Paul O’Donovan, the 27-year-old rower from Skibbereen and one half of Ireland’s Gold-winning duo at the 2020 Olympics, has given an extremely philosophical take on this morning’s win.
O’Donovan, the first Irish person to ever win both Gold and Silver at the Olympics, shared the triumph with his partner and fellow Cork man Fintan McCarthy.
But it’s O’Donovan’s reaction to the win that is especially funny, and no surprise, given he (and his brother Gary’s) penchant for giving idiosyncratic, hilarious and often downright weird interviews. Asked about how it feels to win a Gold medal, O’Donovan pointed out that in the grand scheme of the next million years, his own success may seem less significant.
“Not many people have won gold medals and this and that, that’s nice for headlines, that’s more a fact of being born early in the history of time,” he said, speaking to RTÉ’s Peter Collins after the race.

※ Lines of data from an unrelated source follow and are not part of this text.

Task: estimate the MACE-MPA-0 (machine-learned potential) result for In2Al2O3S3 (space group R3) (at 5 GPa).
Answer: volume 13.9 Å³ per atom

Q: What does DFT (PBE) give for MnFeCo3Ni3 (space group P-4m2)?
A: The volume is 11.2 Å³ per atom.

HSEsol gives the (11-20) surface of Hg2SeTe (space group P3m1) (4.4 Å film) an ionization energy of 5.74 eV.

## Co$_3$Ru$_2$Si$_5$(110) (P4/mmm), 8.1 Å thin film
PBE results
computed band gap: 0.0 eV

## MoSi2, (001) film, about 8 Å thick, with Al for the outermost Si
LDA results
computed band gap: 0.0 eV

## GeN$_2$OSi(100) (P2$_1$), 9.5 Å thin film
HSE06@PBE results
computed band gap: 4.6 eV

## AlBr$_3$ (C2/m), nanosheet, 1L
HSE06@PBE results
computed band gap: 5.2 eV

## BrMnS$_2$Sb (C2/m)
PBE results
computed band gap: 0.5 eV

## MnP2SnSe6, sheet
HSE06 results
computed band gap: 1.6 eV

## L10 FePt (P4/mmm), (110) surface, 5.7 Å film
PBEsol results
computed band gap: 0.0 eV

## Ge$_2$Si$_3$Sn (P3m1)
PBE results
computed band gap: 0.2 eV

## wurtzite AlN(11$\bar{2}$0) (P6$_3$mc), 7.8 Å thin film
PBE results
computed band gap: 2.7 eV
measured: bulk AlN (wurtzite, P63mc): band gap 6.23 eV (direct)

## Bi$_2$O$_2$Te(101) (I4/mmm), 3.8 Å thin film
PBE results
computed band gap: 1.0 eV

## ordered Sn$_{0.125}$Ge$_{0.25}$Si$_{0.625}$ (Amm2)
WC results
remark: doubtful: the gap is so narrow that the bands may be crossed or inverted
computed band gap: 0.0 eV

## Cs$_{2}$TiBrICl$_{4}$(100) (I4mm), 14.8 Å thick layer
B3LYP results
computed band gap: 2.7 eV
First-principles data

At the MACE-MPA-0+D3(BJ) (machine-learned potential) level, antiperovskite Ca3SnO ((001) in-plane biaxial strain of -0.75%) shows a cell volume per atom of 22 Å3/atom. In the lab, unstrained Ca3SnO (Pm-3m) shows a volume of 22.59 Å³/atom (diffraction).
According to SevenNet-0 (machine-learned potential), orthorhombic tridymite (silica) (space group C2221) has a cell volume per atom of 16 Å3/atom. In experiments on it, the volume is 15.08 Å³/atom (diffraction).
At the DFT (PBE) level, Ti3B2Si (space group P63/mmc) (+1.6% biaxial strain in the (0001) plane) shows a cell volume per atom of 13 Å3/atom.
According to PET-OMat-S (machine-learned potential), NiAs-type PtBi (space group P63/mmc) has a cell volume per atom of 24 Å3/atom. Experimentally, it has a volume of 22.13 Å³/atom (diffraction).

A neutral N interstitial in ScGe3 [Cmcm] (32-atom cell, Sc-rich) was studied in LDA (remark: doubtful: it includes the strain energy of another functional's geometry), where its energy of formation equals -0.29 eV. Within r²SCAN, a neutral tellurium vacancy (V_Te) (site 2 of 8) in SnGeSb4Te8 [Pm] (28-atom cell, μi = μi(pure element)) (remark: doubtful: it includes the strain energy of another functional's geometry) is found to have an energy of formation of 1.39 eV. A neutral selenium antisite on the phosphorus site (Se_P) in a sheet of ZnPSeS2 (30-atom cell, μi = μi(pure element)) was studied in r²SCAN (remark: doubtful: the cell, or its vacuum, may be too small for this result), where its energy of formation equals 2.26 eV. A neutral beryllium interstitial (Be_i) in BeHg6Te7 [R3] (28-atom cell, μi = μi(pure element)) was studied in r²SCAN (remark: doubtful: it includes the strain energy of another functional's geometry), where its energy of formation equals 1.29 eV.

- sulvanite Cu3NbS4 (space group P-43m): PET-OMAD-S (machine-learned potential) (remark: without LO-TO splitting) highest phonon wavenumber at q = 0 (without LO–TO splitting) 422 1/cm [observed: highest zone-centre phonon 440 cm⁻¹ (infrared reflectivity)]
- ordered Ta0.25Nb0.75 (space group P4/mmm, No. 123): DFT (PBEsol) density of electronic states g(E) within roughly 0.2 eV on either side of the Fermi level 1.474 states/eV per atom, ⟨vF⟩ 4.857 10⁵ m/s, isotropically averaged Drude plasma energy 8.704 eV, ab-plane unscreened plasma frequency 8.652 eV, bare c-axis plasma frequency ωp,c 8.806 eV, orientationally averaged ρλ figure of merit 4.212 10⁻¹⁶ Ω m²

Formula, Space group, Method, Modulus of elasticity in shear [GPa], Young's modulus [GPa]
Pd2Te3, "R-3c, rhombohedral", r2SCAN, 18, 51
Y5ON4, "I4/m, tetragonal", r2SCAN, 123, 298
TiNa2O3, "Cmc21, orthorhombic", PBEsol, 19, 49
Al3Ga2Cs5Te10, "I4/mcm, tetragonal", r2SCAN+rVV10, 13, 32
Hf2Sc20Ba4Cs2Ge6N17, "I4/mmm, tetragonal", r2SCAN, 43, 101
NiAs2O4, "P42/mbc, tetragonal", r2SCAN, 31, 81
Na3LiC4O8, "P-1, triclinic", r2SCAN+rVV10, 22, 58
Hf3TiSi4O16, P-4m2, r2SCAN, 113, 292
LiRbSe, "P4/nmm, tetragonal", r2SCAN+rVV10, 14, 36
ThCeLa2N4, "P2/m, monoclinic", r2SCAN, 78, 196
BaMg2PtCu, P4/nmm, r2SCAN, 15, 40
SnBa25F54, "P1, triclinic", r2SCAN, 22, 58
V9Te8, P3m1, r2SCAN, 37, 94
GeTe2, "P21/c, monoclinic", r2SCAN+D4, 8, 20
ThY2SiON4, "I4/mcm, tetragonal", r2SCAN, 127, 314
AlIr2La2, "C2/c, monoclinic", r2SCAN, 26, 73
NbLiNa2O4, "P2/c, monoclinic", r2SCAN, 55, 137
Dy5Lu3Mg2Ir2, F-43m, r2SCAN, 25, 65
Hg4GeS6, Cc, r2SCAN+rVV10, 18, 48
Sc2Ge2O7, P41212, r2SCAN, 74, 193
V4C3S2, "P-3m1, trigonal", r2SCAN, 44, 111
TlTa8W6Si14N35, P-6, r2SCAN, 53, 134
NiTe2O5, "Pbcn, orthorhombic", r2SCAN+U, 40, 102
Ti3Mg2O2N3, "I4/mmm, tetragonal", r2SCAN, 165, 399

With vdW-DF3-opt2, we obtain for Nd3Ga3Ge2O10S3 (space group P-62c) a volume per atom of 15.3 A^3/atom.

Calculations on dicalcium cuprate (space group Immm) with HSEsol yield a bulk modulus of 131 GPa.

With PBEsol, we obtain for cadmium germanium diphosphide chalcopyrite a high-frequency dielectric constant of 12.9. As measured, it has an electronic permittivity of 9.85 (chalcopyrite).

With MS2, we obtain for hexagonal cupric sulfide a calculated energy gap of 0.00 eV.

With HSE06, we obtain for chalcopyrite manganese germanium diarsenide (remark: in its own antiferromagnetic order) a total magnetic moment per atom of 0.00 μ_B/atom.

Calculations on B2 TiNi (space group Pm-3m) with B3LYP yield a spin magnetic moment of Ti of 0.77 μ_B and a spin magnetic moment of Ni of 1.07 μ_B.

With optB86b-vdW, we obtain for cerium hexaboride (space group Pm-3m) a formation energy from the elements of -0.52 eV per atom. When it is measured, the formation enthalpy is -81 kcal/mol (298 K).

With OFR2, we obtain for Tl2CeP2S7 (space group P21/c) a formation energy from the elements of -0.81 eV per atom.

Calculations on Na3Li(SO4)2·6H2O (space group R3c) with r2SCAN yield a bulk modulus of 34 GPa.

With optB88-vdW, we obtain for KTaO3 (space group Pm-3m) an effective isotropic shear modulus μ of 127 GPa, a polycrystalline Young's modulus E of 313 GPa, a polycrystalline Poisson's ratio ν of 0.235, an elastic stiffness constant C11 of 436 GPa, an elastic stiffness constant C12 of 77.2 GPa and an elastic stiffness constant C13 of 77.2 GPa. When it is measured, the shear modulus is 124 GPa, the Young's modulus is 316 GPa, the Poisson's ratio is 0.27, the C11 is 434.4 GPa (cubic perovskite, single crystal, Brillouin scattering) and the C12 is 102.7 GPa (cubic perovskite, single crystal, Brillouin scattering).

With HSE06+D3, we obtain for half-Heusler yttrium platinum antimonide a unit cell dimension a of 6.460 Å. In experiments on YPtSb (F-43m), a = 6.532 Å (powder).

With RPBE, we obtain for K2NiF4-type SRO214 an elastic stiffness constant C33 of 193 GPa, an elastic stiffness constant C44 of 58.6 GPa and an elastic stiffness constant C66 of 51.2 GPa. Experimentally, it has a C33 of 257.2 GPa (tetragonal layered perovskite, single crystal, 4 K, resonant ultrasound spectroscopy), a C44 of 69.5 GPa (tetragonal layered perovskite, single crystal, 4 K, resonant ultrasound spectroscopy) and a C66 of 65.5 GPa (tetragonal layered perovskite, single crystal, 4 K, resonant ultrasound spectroscopy).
KHgIBr2 (space group P21/m) / r2SCAN+rVV10 shifted to the HSE06 gap / refractive index at long wavelengths: 1.99 / electronic permittivity: 3.95 / refractive index at 589 nm: 2.09 / birefringence at long wavelengths: 0.237 / birefringence at 589 nm: 0.305 / Abbe number: 12
Rb$_{3}$Fe(PO$_{4}$)$_{2}$ (space group #12) / r2SCAN+U shifted to the HSE06 gap / refractive index at long wavelengths: 1.72 / electronic permittivity: 2.95 / refractive index at 589 nm: 1.76 / birefringence at long wavelengths: 0.030 / birefringence at 589 nm: 0.034 / Abbe number: 20
Ca$_{4}$H$_{5}$Si$_{3}$B$_{5}$O$_{20}$ (space group #1) / r2SCAN shifted to the HSE06 gap / refractive index at long wavelengths: 1.64 / electronic permittivity: 2.70 / refractive index at 589 nm: 1.65 / birefringence at long wavelengths: 0.024 / birefringence at 589 nm: 0.025 / Abbe number: 86 [experimental value: Ca4H5Si3B5O20 (bakerite, P21/c): refractive index 1.642 (polycrystal, at 589 nm, mean index of biaxial mineral); Ca4H5Si3B5O20 (bakerite, P21/c): size of the birefringence 0.03 (at 589 nm, natural sample)]
RaNi$_{2}$(AsO$_{4}$)$_{2}$ (space group #148) / r2SCAN+U shifted to the HSE06 gap / refractive index at long wavelengths: 1.83 / electronic permittivity: 3.34 / refractive index at 589 nm: 1.86 / birefringence at long wavelengths: 0.023 / birefringence at 589 nm: 0.026 / Abbe number: 44
K$_{2}$Zn$_{4}$Mn$_{2}$Si$_{4}$O$_{15}$ (space group #44) / r2SCAN+U shifted to the HSE06 gap / refractive index at long wavelengths: 1.65 / electronic permittivity: 2.72 / refractive index at 589 nm: 1.67 / birefringence at long wavelengths: 0.010 / birefringence at 589 nm: 0.009 / Abbe number: 47
Cu$_{2}$ZnSiSe$_{4}$ (copper zinc silicon selenide) (space group #121) / r2SCAN shifted to the HSE06 gap / refractive index at long wavelengths: 2.74 / electronic permittivity: 7.48 / refractive index at 589 nm: 3.03 / birefringence at long wavelengths: 0.091 / birefringence at 589 nm: 0.245 / onset of direct absorption at 1 per μm: 1.62 eV
K3Ce2USe6 (space group C2/m, No. 12) / r2SCAN+rVV10 shifted to the HSE06 gap / refractive index at long wavelengths: 2.36 / electronic permittivity: 5.58 / refractive index at 589 nm: 2.17 / birefringence at long wavelengths: 0.266 / birefringence at 589 nm: 0.065 / onset of direct absorption at 1 per μm: 1.25 eV
Ag4CuCl5 (space group R3m) / r2SCAN+rVV10 shifted to the HSE06 gap / refractive index at long wavelengths: 1.98 / electronic permittivity: 3.90 / refractive index at 589 nm: 2.13 / birefringence at long wavelengths: 0.155 / birefringence at 589 nm: 0.434 / onset of direct absorption at 1 per μm: 1.87 eV
Cu$_{2}$ZnSiTe$_{2}$Se$_{2}$ (space group #42) / r2SCAN shifted to the HSE06 gap / refractive index at long wavelengths: 2.98 / electronic permittivity: 8.89 / refractive index at 589 nm: 3.25 / birefringence at long wavelengths: 0.137 / birefringence at 589 nm: 0.592 / onset of direct absorption at 1 per μm: 1.27 eV
InI$_{2}$Br (space group #2) / r2SCAN+rVV10 shifted to the HSE06 gap / refractive index at long wavelengths: 2.21 / electronic permittivity: 4.89 / refractive index at 589 nm: 2.35 / birefringence at long wavelengths: 0.065 / birefringence at 589 nm: 0.075 / onset of direct absorption at 1 per μm: 2.99 eV
EuAl$_{4}$S$_{7}$ (space group #31) / r2SCAN shifted to the HSE06 gap / refractive index at long wavelengths: 2.01 / electronic permittivity: 4.05 / refractive index at 589 nm: 2.06 / birefringence at long wavelengths: 0.028 / birefringence at 589 nm: 0.032 / Abbe number: 31
C$_{13}$H$_{9}$ClN$_{2}$O$_{2}$S (space group #2) / r2SCAN+rVV10 shifted to the HSE06 gap / refractive index at long wavelengths: 1.88 / electronic permittivity: 3.52 / refractive index at 589 nm: 1.96 / birefringence at long wavelengths: 0.537 / birefringence at 589 nm: 0.659 / Abbe number: 13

“In a million years from now we’ll have had a lot more gold medalists, I’m sure, in the Olympic games, so that’s nothing down to what we’ve actually done ourselves. We can’t take any credit for that, it’s just a bit of luck with being born when we were, more than anything.”
While O’Donovan’s remarks are interesting to ponder, it does seem like he may be doing the scale of his achievement a disservice – he and McCarthy are the first two Irish men to win gold at the Olympics since Michael Carruth in 1992.
But O’Donovan has both feet on the ground even still: “You hear people say it hasn’t sunk it yet. But from my experience, I won a medal at the last Olympics, I won one or two World Championships and stuff.
“It’s fine, like. You’re very happy winning obviously but at the end of the day you forget about it and get on with life.”
If you’ve ever wondered what it’s like to win a Gold medal at the Olympics, there you have it: it’s fine.